- **WORK REQUIRED**: Could every line below be written out exactly as it appears?

- **Saved entries**:
○ ○ ○ ○ ○ ○ ○

Simulation summary

crystal	method	remark	static dielectric constant
melt-quenched amorphous arsenic-selenium (43 at.% As and 57 at.% Se)	DFT-r2SCAN	a learned potential made the glass	12.4
melt-quenched amorphous Si39O26.8N34.1	DFT-r2SCAN	a learned potential made the glass	6.70
melt-quenched amorphous Al14.9Si13.6B11.6O45.5N14.4	DFT-r2SCAN	a learned potential made the glass	6.10
glassy Si0.78Sr0.22O0.564N0.811	DFT-r2SCAN	a learned potential made the glass	9.60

First-principles data

## orthorhombic vanadium pentoxide [Pmmn, no. 59], cobalt at the vanadium position
r2SCAN+rVV10 with HSE06 band edges results
remark: further charges may be stable
ε(4+/3+) − Ev: 0.65 eV
Ec − ε(4+/3+): 2.61 eV
ε(3+/2+) − Ev: 1.35 eV
Ec − ε(3+/2+): 1.91 eV
ε(2+/0) − Ev: 1.66 eV
Ec − ε(2+/0): 1.61 eV

## α-quartz germanium dioxide, Si(i) diffusion, charge state 0
r2SCAN meta-GGA results
remark: r2SCAN's barrier changed by +0.45 eV from the smaller supercell to the larger, so it may not be converged in the cell's size; In r2SCAN a form with the displaced host atom further from the guest, or the host further rearranged, lies up to 0.1 eV below the lowest compact form; At the highest saddle the closed shell isn't the lowest electronic state
3D migration barrier: 3.34 eV

## beta-Si3N4 [P63/m], C on N's site next to Ge on Si's site
r2SCAN meta-GGA results
remark: some electrons of C_N–Ge_Si(-3) may be the host's own
metastable ε(2-/3-) − Ev: 3.77 eV

## Ca3CuIrO6 [C2/c], neutral Ca vacancy, site 8f at 0.19 0.42 0.38, Ca-rich
r2SCAN meta-GGA results
E_form: 6.21 eV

Simulation summary

When Ga7AlP2As6 [R3] (+2.4% equibiaxial strain in (0001)) is calculated with r2SCAN+D3(BJ), the atomic volume is 21 Å^3/atom. When In8P3As5 [Amm2] (Amm2 order with 42% unlike pairs) is calculated with GFN1-xTB (tight binding), the atomic volume is 27 Å^3/atom. When Hg2NCl [R3m] (under an applied pressure of 2 GPa) is calculated with DFT-PBEsol, the atomic volume is 21 Å^3/atom. When PbCdTe2 [I4/mcm] is calculated with DFT-r2SCAN, the atomic volume is 31 Å^3/atom. When PbFe2ZrO6 [R3] (-1% uniaxial strain along [0001]) is calculated with SevenNet-0 (machine-learned potential), the atomic volume is 12 Å^3/atom. When rock-salt GeC [Fm-3m] is calculated with r2SCAN+rVV10, the atomic volume is 10 Å^3/atom. When Sc3TiN4 [Pm-3m] (under uniaxial strain of +3% in the [111] direction) is calculated with DFT-r2SCAN, the atomic volume is 11 Å^3/atom. Measurements on Th (Fm-3m) find a volume of 32.86 Å³/atom (diffraction). We ran DFT (LDA) on Th [Fm-3m] (started as I4/mmm) and found that its atomic volume is 30 Å^3/atom. When Ti2NbVSi8 [C222] is calculated with rev-vdW-DF2, the atomic volume is 14 Å^3/atom. When Ca2TiTeO6 [C2/m] is calculated with DFT-PBE, the atomic volume is 13 Å^3/atom. When LaYO3 [P3m1] (+1.5% uniaxial strain along [0001]) is calculated with PET-OMAD-S+D3(BJ) (machine-learned potential), the atomic volume is 15 Å^3/atom. We ran DFT-PBEsol on Cs2AuInBr6 [Fm-3m] (under an applied pressure of 1.5 GPa) and found that its atomic volume is 31 Å^3/atom.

First-principles data

When Sc2O3 in P63/mmc (on the lattice of In2O3) is calculated with HSE, the computed band gap is 4.57 eV. Experiment gives unstrained Sc2O3 (cubic, Ia-3) a band gap of 6.0 eV.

We ran AM05 on AgNiMg2 (P4/mmm, tetragonal) and found that its density of states within about 0.2 eV of the Fermi level is 0.459 states/eV per atom and its mean Fermi velocity is 6.413 10⁵ m/s.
Computed values

* TiN(111), with a full layer of F in the places of the next N versus amorphous SiO2 with 4.1 OH per nm², initial uptake of tricarbonyl(trimethylenemethane)ruthenium with no inhibitor, at 10 Pa precursor: transition-state theory on rev-vdW-DF2//r²SCAN+rVV10 (no better than guessing on published processes) (remark: this method missed its lab check on sticking probabilities; first steps on ideal surfaces, not a film's selectivity; one patch of a glass that a learned potential made; the limits are for a further step that takes 1 s or no time; the reference surface relaxed to a lower form; the slab has a lower form; this approach missed its lab check on selectivity; uptake on F-covered TiN may be too high) lower limit of log10 of the uptake rate on F-covered TiN over that on SiO2 (250 °C) -11.1, lower limit of log10 of the uptake rate on F-covered TiN over that on SiO2 (350 °C) -8.9, upper limit of log10 of the uptake rate on F-covered TiN over that on SiO2 (250 °C) -8.7, upper limit of log10 of the uptake rate on F-covered TiN over that on SiO2 (350 °C) -4.8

○ ○ ○ ○ ○ ○ ○

- **YOUR SOLUTION**:
Simulation summary

crystal	method	remark	static dielectric constant
melt-quenched amorphous arsenic-selenium (43 at.% As and 57 at.% Se)	DFT-r2SCAN	a learned potential made the glass	12.4
melt-quenched amorphous Si39O26.8N34.1	DFT-r2SCAN	a learned potential made the glass	6.70
melt-quenched amorphous Al14.9Si13.6B11.6O45.5N14.4	DFT-r2SCAN	a learned potential made the glass	6.10
glassy Si0.78Sr0.22O0.564N0.811	DFT-r2SCAN	a learned potential made the glass	9.60

First-principles data

## orthorhombic vanadium pentoxide [Pmmn, no. 59], cobalt at the vanadium position
r2SCAN+rVV10 with HSE06 band edges results
remark: further charges may be stable
ε(4+/3+) − Ev: 0.65 eV
Ec − ε(4+/3+): 2.61 eV
ε(3+/2+) − Ev: 1.35 eV
Ec − ε(3+/2+): 1.91 eV
ε(2+/0) − Ev: 1.66 eV
Ec − ε(2+/0): 1.61 eV

## α-quartz germanium dioxide, Si(i) diffusion, charge state 0
r2SCAN meta-GGA results
remark: r2SCAN's barrier changed by +0.45 eV from the smaller supercell to the larger, so it may not be converged in the cell's size; In r2SCAN a form with the displaced host atom further from the guest, or the host further rearranged, lies up to 0.1 eV below the lowest compact form; At the highest saddle the closed shell isn't the lowest electronic state
3D migration barrier: 3.34 eV

## beta-Si3N4 [P63/m], C on N's site next to Ge on Si's site
r2SCAN meta-GGA results
remark: some electrons of C_N–Ge_Si(-3) may be the host's own
metastable ε(2-/3-) − Ev: 3.77 eV

## Ca3CuIrO6 [C2/c], neutral Ca vacancy, site 8f at 0.19 0.42 0.38, Ca-rich
r2SCAN meta-GGA results
E_form: 6.21 eV

Simulation summary

When Ga7AlP2As6 [R3] (+2.4% equibiaxial strain in (0001)) is calculated with r2SCAN+D3(BJ), the atomic volume is 21 Å^3/atom. When In8P3As5 [Amm2] (Amm2 order with 42% unlike pairs) is calculated with GFN1-xTB (tight binding), the atomic volume is 27 Å^3/atom. When Hg2NCl [R3m] (under an applied pressure of 2 GPa) is calculated with DFT-PBEsol, the atomic volume is 21 Å^3/atom. When PbCdTe2 [I4/mcm] is calculated with DFT-r2SCAN, the atomic volume is 31 Å^3/atom. When PbFe2ZrO6 [R3] (-1% uniaxial strain along [0001]) is calculated with SevenNet-0 (machine-learned potential), the atomic volume is 12 Å^3/atom. When rock-salt GeC [Fm-3m] is calculated with r2SCAN+rVV10, the atomic volume is 10 Å^3/atom. When Sc3TiN4 [Pm-3m] (under uniaxial strain of +3% in the [111] direction) is calculated with DFT-r2SCAN, the atomic volume is 11 Å^3/atom. Measurements on Th (Fm-3m) find a volume of 32.86 Å³/atom (diffraction). We ran DFT (LDA) on Th [Fm-3m] (started as I4/mmm) and found that its atomic volume is 30 Å^3/atom. When Ti2NbVSi8 [C222] is calculated with rev-vdW-DF2, the atomic volume is 14 Å^3/atom. When Ca2TiTeO6 [C2/m] is calculated with DFT-PBE, the atomic volume is 13 Å^3/atom. When LaYO3 [P3m1] (+1.5% uniaxial strain along [0001]) is calculated with PET-OMAD-S+D3(BJ) (machine-learned potential), the atomic volume is 15 Å^3/atom. We ran DFT-PBEsol on Cs2AuInBr6 [Fm-3m] (under an applied pressure of 1.5 GPa) and found that its atomic volume is 31 Å^3/atom.

First-principles data

When Sc2O3 in P63/mmc (on the lattice of In2O3) is calculated with HSE, the computed band gap is 4.57 eV. Experiment gives unstrained Sc2O3 (cubic, Ia-3) a band gap of 6.0 eV.

We ran AM05 on AgNiMg2 (P4/mmm, tetragonal) and found that its density of states within about 0.2 eV of the Fermi level is 0.459 states/eV per atom and its mean Fermi velocity is 6.413 10⁵ m/s.
Computed values

* TiN(111), with a full layer of F in the places of the next N versus amorphous SiO2 with 4.1 OH per nm², initial uptake of tricarbonyl(trimethylenemethane)ruthenium with no inhibitor, at 10 Pa precursor: transition-state theory on rev-vdW-DF2//r²SCAN+rVV10 (no better than guessing on published processes) (remark: this method missed its lab check on sticking probabilities; first steps on ideal surfaces, not a film's selectivity; one patch of a glass that a learned potential made; the limits are for a further step that takes 1 s or no time; the reference surface relaxed to a lower form; the slab has a lower form; this approach missed its lab check on selectivity; uptake on F-covered TiN may be too high) lower limit of log10 of the uptake rate on F-covered TiN over that on SiO2 (250 °C) -11.1, lower limit of log10 of the uptake rate on F-covered TiN over that on SiO2 (350 °C) -8.9, upper limit of log10 of the uptake rate on F-covered TiN over that on SiO2 (250 °C) -8.7, upper limit of log10 of the uptake rate on F-covered TiN over that on SiO2 (350 °C) -4.8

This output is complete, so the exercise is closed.